Daylight was fading when some of the teams spotted the jungle’s concrete and wire barriers. And those smiles Masson had talked about earlier had also started to fade, replaced by scowls, snarls and some colourful language as the volunteer soldiers—with full pack, helmet and rifle—scaled barriers, wriggled under wire obstacles on their bellies and forced themselves through narrow concrete tunnels while carrying a heavy load of sand-filled ammunition canisters. This is when injuries, including sprained ankles, occur.
Halfway through the course the teams picked up a large and heavy truck tire which they manoeuvred through obstacles, including a cement basement without the use of stairs. After that they picked up a stretcher loaded with 200 pounds of sandbags to simulate a casualty, and made their way through more obstacles to the finish line. What’s required, says the army, is a team effort and all members must complete the course with all their personal gear intact.
While some of the early starters had a couple of hours downtime after completing the obstacle course, late starters had barely enough time to grab a snack before heading out for the night navigation exercise that some teams didn’t complete until five the next morning. After a safety briefing at the starting point in the woods, teams were given 15 minutes to prepare and five hours to find 20 navigational targets using only their maps, compasses and protractors.
It was a nighttime scenario over difficult terrain that caused two teams to pack it in.
Earlier, as the teams headed out to the night navigation course, their commander relaxed briefly in the mess over a plate of marinated pork steak. Such competitions, said Ross, taught his reservists leadership and team-building skills. As a longtime member of the regular forces and having served on five overseas peacekeeping and enforcement tours, he recognized the increased demand for his part-time soldiers because of the increasing commitment by the regular forces in Afghanistan and Bosnia. “There has been an increased demand, and there has also been an increased response,” added Ross, now the manager and chief executive officer of an insurance company in Northern Ontario who took over command of 33 Cdn. Bde. Group several months ago. Recent events had reinforced the primary role of the reserves, which was to augment regular force operations, act as a mobilization base in the event of emergencies and to provide a close connection between communities and the Canadian Forces. “On all three the reserves stand ready to deliver.”

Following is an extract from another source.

4H-SiC(0001), with one H on each top Si atom, after adsorbing 3.1 HCl per nm², 0.98 nm² cell by r2SCAN+rVV10 (remark: a rebuilt layer, which a real surface needn't reach; from a provisional projection; on the hexagonally stacked one of this polytype's two terraces) -> mean Cl-Si ICOHP (added Cl bonded to 1 Si) -7.34 eV, mean Cl-Si bond order ICOBI (added Cl bonded to 1 Si) 0.87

That enthusiasm was echoed by some of the weary competitors before the awards parade on Sunday. “We had a blast,” said Sergeant Mikk Koshman, team leader for the 30th Field Regiment’s team which finished 18th and well behind the regiment’s other team that finished third. “The obstacle course was the hardest, and we have a few sore knees and blisters to show for it, but we did better than last year. We did some practising and had a rough idea of what the events might be for the competition.”
Koshman is a veteran of a six-month tour with the Canadian Forces in Bosnia. In civilian life he works on supplying circuits and electronic components for the government, giving up one night a week and some weekends for his reserve training.
It was a similar story for Second Lieutenant Tim Feick, team captain for one of two teams entered by the Algonquin Regt. from North Bay. “Everybody got through the competition without injuries, just some sore joints,” he said after his team finished 16th. The other Algonquin team finished in 20th place. “But I think we did well,” said Feick, a third-year history student at Nipissing University in North Bay. Feick said the toughest part of the competition was the obstacle course, coming as it did near the end of the day when his team was not at its best.
The obstacle course, however, was not the biggest challenge for the lone woman on Feick’s team. Master Corporal Tina Brogan said the “toughest part of the course…was keeping up with the team leader.”